I discovered I am getting different values when checking qsize() vs the queue's unfinished_size variable. In what cases would there be a large difference between these results?
from queue import Queue
dbjobs = Queue()
...
...
...
print("qsize() = " str(dbjobs.qsize()))
print("unfinished_tasks = " str(dbjobs.unfinished_tasks))
Example Result 1:
qsize() = 0
unfinished_tasks = 79
Example Result 2:
qsize() = 2
unfinished_tasks = 117
CodePudding user response:
I assume you mean the standard library's queue.Queue
(not e.g. asyncio.queue.Queue
or something else).
As far as I know Queue.unfinished_tasks
is not documented, so I would advise against using it on principle.
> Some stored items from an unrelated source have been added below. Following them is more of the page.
1.133], [-3.205, 1.602, 1.133], [-3.205, 4.807, 1.133], [-6.409, 8.012, 1.133], [0.0, 1.602, 1.133], [0.0, 4.807, 1.133], [-1.602, 4.807, 2.266], [-4.807, 1.602, 2.266], [1.602, 4.807, 2.266], [-1.602, 1.602, 2.266], [-4.807, 4.807, 2.266], [-4.807, 8.012, 2.266], [-8.012, 4.807, 2.266], [-1.602, 6.409, 3.399], [-4.807, 3.205, 3.399], [1.602, 6.409, 3.399], [-1.602, 3.205, 3.399], [-4.807, 6.409, 3.399], [-8.012, 3.205, 3.399], [1.602, 3.205, 3.399], [-0.002, 3.202, 4.536], [-0.001, 6.404, 4.535], [-6.412, 6.404, 4.531], [-9.616, 3.203, 4.534], [-3.203, 3.198, 4.536], [-3.202, 6.401, 4.534], [-6.409, 3.2, 4.53], [-0.006, 4.802, 5.673], [-3.202, 1.593, 5.672], [-6.419, 8.004, 5.662], [-0.008, 1.6, 5.672], [-3.199, 4.797, 5.674], [-3.199, 8.004, 5.662], [-6.412, 4.799, 5.665], [-4.811, 8.0, 6.773], [-8.018, 4.811, 6.796], [-4.807, 4.782, 6.795], [-1.594, 7.983, 6.805], [1.591, 4.815, 6.805], [-1.608, 1.598, 6.82], [-1.599, 4.787, 6.825], [-8.028, 3.19, 7.898], [-4.803, 6.395, 7.9], [1.585, 3.221, 7.934], [-4.794, 3.167, 7.934], [-1.589, 6.384, 7.962], [1.588, 6.412, 7.962], [-1.606, 3.184, 7.98], [-6.43, 3.146, 8.996], [-6.403, 6.438, 9.011], [-3.217, 6.35, 9.049], [0.004, 0.028, 9.06], [0.003, 3.209, 9.121], [-3.213, 3.16, 9.126], [0.003, 6.394, 9.143], [-6.407, 4.785, 10.023], [-3.224, 7.939, 10.148], [-6.404, 8.056, 10.172], [0.025, 1.604, 10.254], [-3.217, 4.771, 10.241], [-0.012, 4.794, 10.306], [-3.203, 1.568, 10.325], [-4.913, 4.755, 11.211], [-7.891, 4.776, 11.247], [-4.808, 7.989, 11.305], [1.653, 4.821, 11.371], [-1.708, 7.937, 11.368], [-1.649, 4.8, 11.459], [-1.532, 1.597, 11.464], [-5.18, 6.338, 12.3], [-7.515, 3.204, 12.345], [-5.148, 3.192, 12.365], [-7.555, 6.357, 12.425], [1.691, 6.367, 12.588], [-1.82, 6.393, 12.646], [-1.605, 3.204, 12.655], [0.511, 3.909, 14.177], [-3.566, 3.085, 14.253], [-8.4, 4.562, 14.142], [-3.997, 5.914, 14.285], [0.012, 6.667, 14.264], [-4.751, 8.285, 14.741], [2.522, 5.917, 14.922], [-6.605, 6.445, 14.992], [-5.986, 3.795, 15.066], [-2.27, 7.601, 15.105], [-1.227, 2.164, 15.063], [-1.756, 4.846, 15.121], [-3.941, 4.295, 16.59], [0.445, 5.422, 16.557], [0.934, 2.726, 16.545], [-3.35, 1.652, 16.603], [-8.156, 3.275, 16.654], [-4.448, 6.924, 16.73], [-0.961, 0.814, 17.413], [-1.465, 3.513, 17.417], [-6.317, 5.129, 17.427], [-1.994, 6.19, 17.428], [-6.857, 7.783, 17.426], [-5.756, 2.457, 17.477], [-8.423, 4.58, 19.031], [0.654, 4.046, 19.018], [-3.611, 2.973, 19.02], [0.119, 6.71, 19.02], [-4.146, 5.644, 19.048], [-4.689, 8.323, 19.047], [-6.565, 6.445, 19.852], [2.521, 5.904, 19.848], [-1.755, 4.831, 19.85], [-1.209, 2.156, 19.842], [-2.292, 7.515, 19.867], [-6.034, 3.788, 19.853], [0.929, 2.703, 21.455], [0.394, 5.36, 21.439], [-3.892, 4.303, 21.453], [-3.346, 1.625, 21.439], [-4.436, 6.991, 21.459], [-8.159, 3.24, 21.46], [-6.833, 7.774, 22.291], [-0.926, 0.837, 22.282], [-2.022, 6.165, 22.264], [-1.481, 3.497, 22.255], [-5.757, 2.435, 22.264], [-6.307, 5.102, 22.297]]}}], "notes_on_the_results": {"notes": ["in cell 1 the two interfaces together are rich in the semiconductor's anions, as the search could choose among a face's endings and add atoms; a real contact with fewer to draw on could have another barrier", "the search could add or remove atoms at the chemical potentials given, as if from a reservoir, and the interface energy includes what that gained; had the two crystals been their only source, with pure elements left over, the same cells would give 2.15 J/m², or less if those elements reacted in turn"]}, "run_times": 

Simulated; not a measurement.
{"formula": "Mn2TiSb", "space_group": "Fm-3m", "property": "plasma frequency and Fermi velocity", "method": {"name": "r²SCAN", "program": "The DFT code and BoltzTraP2 26.3.1", "known_error": "In our tests on 28 metals, its plasma frequencies missed the measured ones by 13% in the median and were mostly too high, most of all in the magnets Fe and FeSn, at 1.7 and 2.6 times the measured."}, "notes": ["BoltzTraP2 interpolated the bands from 286 irreducible k-points. The sums over the Fermi surface are at 300 K, without spin–orbit coupling. The plasma frequency is Drude's, unscreened. All electrons are taken to have one mean free path λ, which isn't calculated. Correlations that make electrons heavier are left out.", "These are the figures of the magnetic order that is given, and can change much with that order.", "The remaining notes are on the crystal's structure and ground state.", "r²SCAN can give a metal moments that are too large, or that the real one lacks, and can choose the wrong order.", "r²SCAN's large moments on Mn made several metals' volumes over 5% too large in our tests."], "values": {"plasma_frequency_eV": 2.89, "rms_fermi_velocity_1e5_m_per_s": 4.07, "resistivity_times_mean_free_path_1e-16_ohm_m2": 26.1, "spin_polarisation_of_current_percent": 31}, "structure": {"cell": {"a": 6.359}, "sites": [["Mn", "8c", 0.25, 0.25, 0.25], ["Ti", "4a", 0, 0, 0], ["Sb", "4b", 0.5, 0.5, 0.5]], "relaxed_in": "r²SCAN", "starting_structure": "a calculated one from the Alexandria database"}, "ground_state": {"method": "r²SCAN", "program": "dft", "energy_above_hull_meV_per_atom": 77, "magnetic_order": "ferrimagnetic"}, "notes_on_the_results": {"notes": ["The mean plasma frequency is 2.33 eV for the majority spin and 1.70 eV for the minority spin, which add in squares. In these sums the two spins have 0.12 and 0.19 states per eV and atom, with root-mean-square velocities of 5.19 and 3.10 × 10⁵ m/s. With one relaxation time, the current's spin polarisation is 31%, in favour of the majority spin."]}, "run_times": {"this_property": ["r²SCAN single point with band energies, 3 runs (4 atoms, 15×15×15 k-mesh, spin-polarised): from 22 s (bands at 56 k-points) to 25 s (bands at 120 k-points) on 4 vCPUs (Intel Xeon), summing to 70 s.", "r²SCAN single point with band energies, 2 runs (4 atoms, 15×15×15 k-mesh, bands at 320 k-points, spin-polarised): 11 s each on 16 vCPUs (Intel Xeon).", "BoltzTraP2, band interpolation and Boltzmann transport, 3 runs (4 atoms, 8 bands): from 9 s (56 irreducible k-points) to 10 s (120 irreducible k-points) on 4 vCPUs (Intel Xeon), summing to 28 s.", "Together these used 12 vCPU-minutes."]}}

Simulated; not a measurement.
{"series": "Clusters of 4 atoms on bare Si(100), with buckled dimers (p(2×2))", "what_changes": "the metal", "about": "These values are gathered from the members' own records, and the series may have further members that aren't given here. A pair of members is compared in the methods that have both. The methods disagree on it if two put it in opposite orders, each by more than any stated margin, and it's otherwise too close to tell if one is within that margin. Signs are counted likewise. A percentage is null where the mean size is within the margin. Agreement between methods doesn't show that they're right.", "quantities": [{"quantity": "heaped less flat, for the whole cluster (positive if flat is lower), in eV", "methods_and_checks": ["Slab DFT in our DFT code, on the lowest flat and heaped clusters that a search with learned potentials and DFT found. Each semilocal method relaxed those, and any hybrid's or VASP's values are single points. A positive binding is a gain. A cluster is heaped if an atom sits on top of others, or stands over 1.2 Å above one and clearly further from the slab, so an upright one counts. Any other is called flat, and can be tilted, puckered or even three-dimensional. Either may be a saddle. This method missed our own marks against measurements. In r²SCAN+rVV10, dimers' binding on metals had a median error of 47% (0.09 eV; always guessing the measured median gives 34%), too strong in 6 of 14, with the right sign in 10 of 11 changes over 0.1 eV. Lone atoms' binding, nearly all on metals, had a median error of 26% (0.53 eV; always guessing the measured median gives 15%), too strong in 21 of 26, with the right sign in 48 of 62 changes over 0.1 eV. Whether the flat cluster of six is the lower gave the observed wetting in 50 of 59 pairs, and wrongly said 'wets' in 9 and 'does not wet' in 0, while guessing that metals alone are wetted gets 50. No nitride, silica or passivated face was among these."], "members": [{"member": "Ag", "note": "Its own record lists doubts.", "r²SCAN+rVV10": 0.91, "PBEsol": 1.08, "rev-vdW-DF2": 1.0, "HSE06+D3(BJ)": 0.92}, {"member": "Al", "note": "Its flat form's atoms differ in height by 1.1 Å, so that form isn't a level layer. Its own record lists doubts.", "r²SCAN+rVV10": 1.61, "PBEsol": 1.17, "rev-vdW-DF2": 1.17, "HSE06+D3(BJ)": 1.67}, {"member": "Au", "note": "Its own record lists doubts.", "r²SCAN+rVV10": 0.8, "PBEsol": 1.02, "rev-vdW-DF2": 0.8, "HSE06+D3(BJ)": 0.71}, {"member": "Co", "note": "Its flat form's atoms differ in height by 2.9 Å, so that form isn't a level layer. Its own record lists doubts.", "r²SCAN+rVV10": 1.0, "PBEsol": 1.8, "rev-vdW-DF2": 1.55, "HSE06+D3(BJ)": 0.5}, {"member": "Cu", "note": "Its heaped form reaches 2.5 Å deeper than the flat one, into the surface or a hollow of it, and so isn't a mound on top. Its own record lists doubts.", "r²SCAN+rVV10": 0.53, "PBEsol": 0.15, "rev-vdW-DF2": 0.34, "HSE06+D3(BJ)": 0.66}, {"member": "Sn", "note": "Its flat form's atoms differ in height by 0.9 Å, so that form isn't a level layer. Its own record lists doubts.", "r²SCAN+rVV10": 1.09, "PBEsol": 0.93, "HSE06+D3(BJ)": 1.29}, {"member": "Ta", "note": "Its flat form's atoms differ in height by 1.8 Å, so that form isn't a level layer. Its own record lists doubts.", "r²SCAN+rVV10": 2.02, "PBEsol": 1.56, "rev-vdW-DF2": 1.47, "HSE06+D3(BJ)": 2.21}], "agreement": {"margin": 0.05, "all methods": {"on_each_member's_sign": {"agree": 7, "disagree": 0}, "on_each_pair's_order": {"agree": 12, "disagree": 8, "too_close_to_tell": 1}}, "PBEsol against r²SCAN+rVV10": {"on_each_member's_sign": {"agree": 7, "disagree": 0}, "on_each_pair's_order": {"agree": 16, "disagree": 5}, "mean_difference": -0.0357, "mean_absolute_difference_as_percent_of_the_mean_size": 33.0, "mean_absolute_difference_in_changes_between_members_as_percent_of_their_mean_size": 90.1}, "HSE06+D3(BJ) against r²SCAN+rVV10": {"on_each_member's_sign": {"agree": 7, "disagree": 0}, "on_each_pair's_order": {"agree": 17, "disagree": 3, "too_close_to_tell": 1}, "mean_difference": 0.0, "mean_absolute_difference_as_percent_of_the_mean_size": 14.8, "mean_absolute_difference_in_changes_between_members_as_percent_of_their_mean_size": 44.3}, "rev-vdW-DF2 against r²SCAN+rVV10": {"on_each_member's_sign": {"agree": 6, "disagree": 0}, "on_each_pair's_order": {"agree": 13, "disagree": 2}, "mean_difference": -0.09, "mean_absolute_difference_as_percent_of_the_mean_size": 26.5, "mean_absolute_difference_in_changes_between_members_as_percent_of_their_mean_size": 73.0}}}, {"quantity": "binding per atom, against lone adatoms, in eV", "methods_and_checks": ["Slab DFT in our DFT code, on the lowest flat and heaped clusters that a search with learned potentials and DFT found. Each semilocal method relaxed those, and any hybrid's or VASP's values are single points. A positive binding is a gain. A cluster is heaped if an atom sits on top of others, or stands over 1.2 Å above one and clearly further from the slab, so an upright one counts. Any other is called flat, and can be tilted, puckered or even three-dimensional. Either may be a saddle. This method missed our own marks against measurements. In r²SCAN+rVV10, dimers' binding on metals had a median error of 47% (0.09 eV; always guessing the measured median gives 34%), too strong in 6 of 14, with the right sign in 10 of 11 changes over 0.1 eV. Lone atoms' binding, nearly all on metals, had a median error of 26% (0.53 eV; always guessing the measured median gives 15%), too strong in 21 of 26, with the right sign in 48 of 62 changes over 0.1 eV. Whether the flat cluster of six is the lower gave the observed wetting in 50 of 59 pairs, and wrongly said 'wets' in 9 and 'does not wet' in 0, while guessing that metals alone are wetted gets 50. No nitride, silica or passivated face was among these."], "members": [{"member": "Ag", "note": "Its own record lists doubts.", "r²SCAN+rVV10": 0.12, "PBEsol": 0.26, "rev-vdW-DF2": 0.2, "HSE06+D3(BJ)": 0.13}, {"member": "Al", "note": "Its flat form's atoms differ in height by 1.1 Å, so that form isn't a level layer. Its own record lists doubts.", "r²SCAN+rVV10": 0.45, "PBEsol": 0.3, "rev-vdW-DF2": 0.39, "HSE06+D3(BJ)": 0.52}, {"member": "Au", "note": "Its own record lists doubts.", "r²SCAN+rVV10": -0.02, "PBEsol": 0.1, "rev-vdW-DF2": 0.03, "HSE06+D3(BJ)": -0.01}, {"member": "Co", "note": "Its flat form's atoms differ in height by 2.9 Å, so that form isn't a level layer. Its own record lists doubts.", "r²SCAN+rVV10": 0.34, "rev-vdW-DF2": 0.24, "HSE06+D3(BJ)": 1.0}, {"member": "Cu", "note": "Its heaped form reaches 2.5 Å deeper than the flat one, into the surface or a hollow of it, and so isn't a mound on top. Its own record lists doubts.", "r²SCAN+rVV10": 0.28, "PBEsol": 0.24, "rev-vdW-DF2": 0.27, "HSE06+D3(BJ)": 0.36}, {"member": "Mo", "note": "Its flat form's atoms differ in height by 1.7 Å, so that form isn't a level layer. Its own record lists doubts.", "r²SCAN+rVV10": 0.64, "HSE06+D3(BJ)": 0.88}, {"member": "Sn", "note": "Its flat form's atoms differ in height by 0.9 Å, so that form isn't a level layer. Its own record lists doubts.", "r²SCAN+rVV10": 0.29, "PBEsol": 0.27, "rev-vdW-DF2": 0.4, "HSE06+D3(BJ)": 0.35}, {"member": "Ta", "note": "Its flat form's atoms differ in height by 1.8 Å, so that form isn't a level layer. Its own record lists doubts.", "r²SCAN+rVV10": 0.42, "PBEsol": 0.35, "rev-vdW-DF2": 0.55, "HSE06+D3(BJ)": 0.66}, {"member": "Ti", "note": "Its flat form's atoms differ in height by 1.9 Å, so that form isn't a level layer. Its own record lists doubts.", "r²SCAN+rVV10": -0.12, "rev-vdW-DF2": -0.02, "HSE06+D3(BJ)": 0.19}, {"member": "W", "note": "Its flat form's atoms differ in height by 1.8 Å, so that form isn't a level layer. Its own record lists doubts.", "r²SCAN+rVV10": 0.71, "PBEsol": 0.81, "rev-vdW-DF2": 1.0, "HSE06+D3(BJ)": 0.96}], "agreement": {"margin": 0.04, "all methods": {"on_each_member's_sign": {"agree": 8, "disagree": 1, "too_close_to_tell": 1}, "on_each_pair's_order": {"agree": 30, "disagree": 6, "too_close_to_tell": 9}}, "HSE06+D3(BJ) against r²SCAN+rVV10": {"on_each_member's_sign": {"agree": 8, "disagree": 1, "too_close_to_tell": 1}, "on_each_pair's_order": {"agree": 37, "disagree": 5, "too_close_to_tell": 3}, "mean_difference": 0.193, "mean_absolute_difference_as_percent_of_the_mean_size": 56.9, "mean_absolute_difference_in_changes_between_members_as_percent_of_their_mean_size": 67.3}, "rev-vdW-DF2 against r²SCAN+rVV10": {"on_each_member's_sign": {"agree": 7, "disagree": 0, "too_close_to_tell": 2}, "on_each_pair's_order": {"agree": 30, "disagree": 1, "too_close_to_tell": 5}, "mean_difference": 0.0656, "mean_absolute_difference_as_percent_of_the_mean_size": 33.8, "mean_absolute_difference_in_changes_between_members_as_percent_of_their_mean_size": 44.9}, "PBEsol against r²SCAN+rVV10": {"on_each_member's_sign": {"agree": 6, "disagree": 0, "too_close_to_tell": 1}, "on_each_pair's_order": {"agree": 15, "disagree": 0, "too_close_to_tell": 6}, "mean_difference": 0.0114, "mean_absolute_difference_as_percent_of_the_mean_size": 27.9, "mean_absolute_difference_in_changes_between_members_as_percent_of_their_mean_size": 46.5}}}, {"quantity": "energy per atom over the bulk metal, in eV", "methods_and_checks": ["Slab DFT in our DFT code, on the lowest flat and heaped clusters that a search with learned potentials and DFT found. Each semilocal method relaxed those, and any hybrid's or VASP's values are single points. A positive binding is a gain. A cluster is heaped if an atom sits on top of others, or stands over 1.2 Å above one and clearly further from the slab, so an upright one counts. Any other is called flat, and can be tilted, puckered or even three-dimensional. Either may be a saddle. This method missed our own marks against measurements. In r²SCAN+rVV10, dimers' binding on metals had a median error of 47% (0.09 eV; always guessing the measured median gives 34%), too strong in 6 of 14, with the right sign in 10 of 11 changes over 0.1 eV. Lone atoms' binding, nearly all on metals, had a median error of 26% (0.53 eV; always guessing the measured median gives 15%), too strong in 21 of 26, with the right sign in 48 of 62 changes over 0.1 eV. Whether the flat cluster of six is the lower gave the observed wetting in 50 of 59 pairs, and wrongly said 'wets' in 9 and 'does not wet' in 0, while guessing that metals alone are wetted gets 50. No nitride, silica or passivated face was among these."], "members": [{"member": "Ag", "note": "Its own record lists doubts.", "r²SCAN+rVV10": 0.27, "PBEsol": 0.22, "rev-vdW-DF2": 0.18}, {"member": "Al", "note": "Its flat form's atoms differ in height by 1.1 Å, so that form isn't a level layer. Its own record lists doubts.", "r²SCAN+rVV10": 0.01, "PBEsol": 0.15, "rev-vdW-DF2": 0.01}, {"member": "Au", "note": "Its own record lists doubts.", "r²SCAN+rVV10": 0.09, "PBEsol": 0.04, "rev-vdW-DF2": 0.01}, {"member": "Co", "note": "Its flat form's atoms differ in height by 2.9 Å, so that form isn't a level layer. Its own record lists doubts.", "r²SCAN+rVV10": 0.7, "PBEsol": 0.44, "rev-vdW-DF2": 0.59}, {"member": "Cu", "note": "Its heaped form reaches 2.5 Å deeper than the flat one, into the surface or a hollow of it, and so isn't a mound on top. Its own record lists doubts.", "r²SCAN+rVV10": 0.42, "PBEsol": 0.53, "rev-vdW-DF2": 0.46}, {"member": "Mo", "note": "Its flat form's atoms differ in height by 1.7 Å, so that form isn't a level layer. Its own record lists doubts.", "r²SCAN+rVV10": 1.25}, {"member": "Ta", "note": "Its flat form's atoms differ in height by 1.8 Å, so that form isn't a level layer. Its own record lists doubts.", "r²SCAN+rVV10": 1.02, "PBEsol": 1.01, "rev-vdW-DF2": 1.06}, {"member": "Ti", "note": "Its flat form's atoms differ in height by 1.9 Å, so that form isn't a level layer. Its own record lists doubts.", "r²SCAN+rVV10": -0.09, "rev-vdW-DF2": -0.01}, {"member": "W", "note": "Its flat form's atoms differ in height by 1.8 Å, so that form isn't a level layer. Its own record lists doubts.", "r²SCAN+rVV10": 1.96, "PBEsol": 1.77, "rev-vdW-DF2": 1.83}], "agreement": {"margin": 0.04, "all methods": {"on_each_member's_sign": {"agree": 5, "disagree": 0, "too_close_to_tell": 3}, "on_each_pair's_order": {"agree": 24, "disagree": 2, "too_close_to_tell": 2}}, "rev-vdW-DF2 against r²SCAN+rVV10": {"on_each_member's_sign": {"agree": 5, "disagree": 0, "too_close_to_tell": 3}, "on_each_pair's_order": {"agree": 25, "disagree": 0, "too_close_to_tell": 3}, "mean_difference": -0.0312, "mean_absolute_difference_as_percent_of_the_mean_size": 12.5, "mean_absolute_difference_in_changes_between_members_as_percent_of_their_mean_size": 12.6}, "PBEsol against r²SCAN+rVV10": {"on_each_member's_sign": {"agree": 5, "disagree": 0, "too_close_to_tell": 2}, "on_each_pair's_order": {"agree": 19, "disagree": 2}, "mean_difference": -0.0443, "mean_absolute_difference_as_percent_of_the_mean_size": 18.1, "mean_absolute_difference_in_changes_between_members_as_percent_of_their_mean_size": 22.6}}}]}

4.253, 0.0], [-8.019, 11.341, 2.005], [-6.015, 12.759, 2.005], [-4.01, 5.671, 2.005], [-2.005, 7.088, 2.005], [-4.01, 11.341, 2.005], [-6.015, 7.088, 2.005], [0.0, 0.0, 2.005], [-10.024, 12.759, 2.005], [0.0, 5.671, 2.005], [2.005, 7.088, 2.005], [-6.015, 14.176, 4.01], [-8.019, 9.924, 4.01], [-2.005, 8.506, 4.01], [-4.01, 4.253, 4.01], [-6.015, 8.506, 4.01], [-4.01, 9.924, 4.01], [2.005, 2.835, 4.01], [-8.019, 15.594, 4.01], [-2.005, 2.835, 4.01], [0.0, 4.253, 4.01], [-8.019, 11.341, 6.015], [-6.015, 12.759, 6.015], [-4.01, 5.671, 6.015], [-2.005, 7.088, 6.015], [-4.01, 11.341, 6.015], [-6.015, 7.088, 6.015], [0.0, 0.0, 6.015], [-10.024, 12.759, 6.015], [0.0, 5.671, 6.015], [2.005, 7.088, 6.015], [-4.001, 4.227, 7.975], [-8.029, 9.927, 8.007], [-4.011, 9.921, 8.006], [-8.029, 15.593, 8.025], [0.008, 4.264, 8.041], [-2.005, 8.503, 8.001], [-6.022, 8.51, 8.012], [-6.026, 14.177, 8.023], [-10.036, 14.171, 8.029], [-1.985, 2.819, 8.038], [-4.017, 5.666, 9.932], [-8.043, 11.361, 9.99], [-4.021, 11.358, 9.987], [-8.023, 16.977, 10.053], [0.025, 5.673, 10.067], [-2.0, 7.056, 9.97], [-6.016, 7.086, 10.003], [-6.028, 12.763, 10.037], [-10.054, 12.766, 10.055], [2.03, 7.102, 10.08], [-4.036, 4.227, 11.888], [-8.033, 9.911, 11.955], [-4.013, 9.919, 11.958], [-2.035, 8.476, 11.939], [-6.023, 8.52, 11.996], [-8.015, 15.547, 12.068], [-5.994, 14.115, 12.1], [-1.976, 2.912, 12.067], [-10.042, 14.155, 12.099], [0.016, 4.35, 12.153], [-4.081, 5.768, 13.748], [-7.921, 11.292, 13.98], [-8.123, 16.974, 14.071], [-3.881, 11.182, 14.068], [-2.118, 7.201, 14.029], [-6.053, 7.184, 14.054], [-10.031, 12.662, 14.148], [-5.9, 12.7, 14.165], [2.015, 7.233, 14.126], [0.017, 5.755, 14.289], [1.526, 3.619, 15.296], [-7.818, 9.382, 15.667], [-3.135, 9.05, 15.555], [-0.63, 10.047, 15.686], [-8.163, 15.604, 16.202], [-6.117, 14.019, 16.376], [-5.551, 8.228, 16.308], [-1.598, 2.592, 16.349], [-9.061, 13.182, 16.666], [-0.756, 5.026, 16.658], [-7.021, 11.665, 17.032], [-3.913, 13.052, 17.295], [-9.751, 10.674, 17.325], [-3.474, 6.851, 17.265], [-4.994, 10.259, 17.695], [-3.103, 4.37, 17.602], [-1.411, 8.633, 17.673], [3.282, 6.19, 17.814], [0.844, 2.838, 17.7], [-7.592, 13.868, 18.61], [1.131, 7.67, 18.608], [-5.608, 7.666, 18.789], [-1.23, 6.347, 18.839], [-10.498, 12.224, 19.201], [1.086, 5.099, 18.995], [-1.495, 10.572, 19.303], [-3.753, 11.737, 19.404], [-8.152, 10.925, 19.459], [-7.571, 15.879, 20.275], [-2.312, 4.12, 20.143], [-5.084, 9.694, 20.455], [-7.684, 8.4, 20.31], [2.189, 3.035, 20.222], [-1.296, 8.185, 20.582], [-3.591, 6.672, 20.205], [-6.079, 12.416, 20.332], [-0.877, 1.444, 20.496], [-2.768, 11.523, 21.777], [-9.442, 12.006, 21.666], [-0.319, 5.812, 21.264], [-7.337, 10.255, 21.999], [2.141, 4.982, 21.788], [-4.397, 4.627, 21.627], [-3.367, 8.47, 22.171], [-5.767, 14.729, 21.916], [-0.08, 3.31, 22.132], [-4.847, 10.48, 23.146], [-7.55, 16.438, 22.948], [-2.251, 5.009, 23.011], [-6.891, 12.424, 23.012], [1.719, 7.07, 23.118], [-4.821, 6.011, 23.712], [-6.529, 8.09, 23.197], [-9.126, 14.171, 23.193], [-0.769, 7.796, 23.2]]}}], "notes_on_the_results": {"notes": ["the search could add or remove atoms at the chemical potentials given, as if from a reservoir, and the interface energy includes what that gained; had the two crystals been their only source, with pure elements left over, the same cells would give 0.75 J/m², or less if those elements reacted in turn", "the calculated gap is 0.2 to 0.4 eV narrower than the measured one"]}, "run_times": ["structure search with the learned potential PET-MAD, 3 runs (194 to 238 atoms): 614 to 1,426 s each on 16 vCPUs (AMD EPYC, Intel Xeon).", "r²SCAN relaxation in our DFT code, 3 runs (194 to 238 atoms): 142 to 369 s each on 60 vCPUs (AMD EPYC).", "r²SCAN single point in our DFT code (238 atoms): 1,309 s on 60 vCPUs (AMD EPYC).", "r²SCAN single point in our DFT code, 2 runs (194 to 222 atoms): 193 to 302 s each on 60 vCPUs (AMD EPYC)."]}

Assuming it does behave as can reasonably be expected, when reading the documentation for Queue.join
, the attribute unfinished_tasks
seems to be a counter that goes up by one, whenever a new item is put into the queue and down by one when the Queue.task_done
method is called.
As for Queue.qsize
, that just returns the (approximate) number of items in the queue. Meaning that number decreases when an item is taken out of the queue (using Queue.get
for example). Doing that should have no effect on the unfinished_tasks
.
You can think of it as answering different questions. The qsize
method answers the relatively straightforward question: "How many items are in the queue right now?"
The unfinished_tasks
counter presumably answers the question: "How many items that were put into the queue at some point are still in it or are currently being worked on by consumers of the queue?" Although this is much less precise, since it is entirely possible that a consumer of the queue takes an item out, but never calls task_done
afterwards (because he crashed for example).